Is this already an equation/law that has been found?
So I was messing around with some numbers today and I have found a way to quickly add summations (probably not the first one to discover it but...) this only works when you start at 1 (i.e. $1+2+3+4+5$) The equations are these
If the number ($n$) is odd do this:
$$\sum=\left(\frac{n+1}{2}\right)\cdot{}n$$
If the number ($n$) is even do this:
$$\sum =\left ( \frac{(n/2)+(n/2+1) }{2} \right )\ast n$$
So my question is, is this already a law/equation of some sort that someone has already found out because I think I remember hearing something similar to it but I do not know. Unfortunately I am only a freshman in geometry so have never been exposed to any things having to do with summations :(
Solution 1:
Both formulas amount ot $\frac{n(n+1)}{2}$ (where the numerator is even because one of $n, n+1$ is even).
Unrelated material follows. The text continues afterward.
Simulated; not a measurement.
{"formula": "Y2O3", "space_group": "P-3m1", "property": "dielectric response", "method": {"name": "r²SCAN perturbation theory, at 0 K", "program": "dft", "known_error": "In our tests against measurements, in r²SCAN, electronic permittivities of main-group and closed-shell compounds were typically 4% too high (65 crystals), and static ones under 20 were 4% off (85, mostly measured at room temperature)."}, "notes": ["The indices and the reflectance, at normal incidence, hold well below the gap and above the vibrations, and the polarisability is by Clausius and Mossotti's relation. A single permittivity is a mean over directions, and the single index and the reflectance follow from the mean electronic permittivity. The principal indices are listed lowest first, and the birefringence is their spread.", "Tensors have x along a and y in the plane of a and b, and a Born tensor is that of the atom at its site's listed position, with a row for each direction of the field. An element's sites are numbered in the structure's order.", "The listed frequencies are harmonic, at Γ and transverse, with each degenerate set given once. Stability away from Γ wasn't calculated.", "The remaining notes are on the crystal's structure and ground state.", "The gap in r²SCAN is typically 20 to 30% too narrow, by our tests."], "caution": "The crystal's structure or ground state is in some doubt; see the notes after the results.", "values": {"static_permittivity": 18.8, "electronic_permittivity": 4.11, "ionic_permittivity": 14.7, "refractive_index": 2.03, "principal_refractive_indices": [1.994, 2.044, 2.044], "birefringence": 0.05, "reflectance_below_the_gap": 0.115, "electronic_polarisability_Å3_per_formula_unit": 8.22, "static_permittivity_tensor": [[18.7, 0, 0], [0, 18.7, 0], [0, 0, 19.1]], "electronic_permittivity_tensor": [[4.18, 0, 0], [0, 4.18, 0], [0, 0, 3.98]], "born_charges_e": [{"site": "Y", "mean": 3.72, "tensor": [[3.84, 0, 0], [0, 3.84, 0], [0, 0, 3.47]]}, {"site": "O1", "mean": -2.45, "tensor": [[-2.5, 0, 0], [0, -2.5, 0], [0, 0, -2.35]]}, {"site": "O2", "mean": -2.5, "tensor": [[-2.59, 0, 0], [0, -2.59, 0], [0, 0, -2.3]]}], "infrared_active_frequencies_cm-1": [223, 244, 459, 486], "permittivity_that_each_adds": [7.94, 5.0, 1.71, 0.05], "other_optical_frequencies_cm-1": [141, 248, 482, 503], "highest_polar_longitudinal_frequency_cm-1": 649}, "measured": ["Measured on Y2O3 (Ia-3): electronic permittivity 3.64.", "Measured on Y2O3 (Ia-3): electronic permittivity 3.72 (square of refractive index).", "Measured on Y2O3 (Ia-3): highest zone-centre phonon 592 cm⁻¹ (powder, Raman).", "Measured on Y2O3 (Ia-3): refractive index 1.92 (average index).", "Measured on Y2O3 (Ia-3): refractive index 1.92 (mean index).", "Measured on Y2O3 (Ia-3): static permittivity 15 (approximate value).", "Measured on Y2O3 (cubic, Ia-3): static permittivity 15."], "structure": {"cell": {"a": 3.655, "c": 5.847}, "sites": [["Y", "2d", "1/3", "2/3", 0.2492], ["O", "1a", 0, 0, 0], ["O", "2d", "1/3", "2/3", 0.6467]], "relaxed_in": "r²SCAN", "starting_structure": "a calculated one from the Open Quantum Materials Database"}, "ground_state": {"method": "r²SCAN", "program": "dft", "energy_above_hull_meV_per_atom": 55, "magnetic_order": "none"}, "notes_on_the_results": {"notes": ["Of the 14.7 that the ions add to the mean permittivity, 7.94 comes from the vibration at 223 cm⁻¹ (kinetic energy 89% O and 11% Y), 5.00 from that at 244 cm⁻¹ (80% O and 20% Y) and 1.71 from that at 459 cm⁻¹ (90% O). The polar vibrations' mean frequency, weighted by what each adds and taken over inverse squares, is 242 cm⁻¹.", "The lowest optical vibration's kinetic energy is 95% Y, and the highest one's 95% O.", "The structure's symmetry forbids piezoelectricity.", "The remaining notes are on the crystal's structure and ground state.", "The crystal lies 55 meV per atom above another structure of this formula, a measured one (COD 1513300) in space group Ia-3."]}, "run_times": {"this_property": ["r²SCAN DFPT Γ-point phonons, permittivity and Born charges with their ground state (5 atoms, 196 k-points, 256-point k-mesh for the field's response in a reduced basis): 1.8 min on 4 vCPUs (AMD EPYC)."]}}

This is a well-known result and anecdotally attributed to Gauß who - as a child - is said to have solved the summation $1+2+\ldots +100$ within seconds, much to the surprise of his teacher who hd posed the problem in order to keep his class busy for a longer while ...
Solution 2:
The formula for the sum of all natural numbers less than or equal to $n$ is well known: and it holds for both odd and even $n$ $$1 + 2 + \cdots + n = \sum_{i = 1}^n i = \dfrac{n(n+1)}{2}$$
Solution 3:
Both results are the same, and are an instance of the formula for the sum of an arithmetic progression, in which each term is obtained from the previous one by adding a constant increment. In general the sum of such a progression is the product of its number of terms times the average of its first and last terms. Maybe you can see right away why this is so (it is a nice exercise); if not the linked article explains it. There also exists a formula for the sum of a geometric progression, in which each term is obtained from the previous one by a multiplying by a constant factor, and indeed for many more types of finite sums.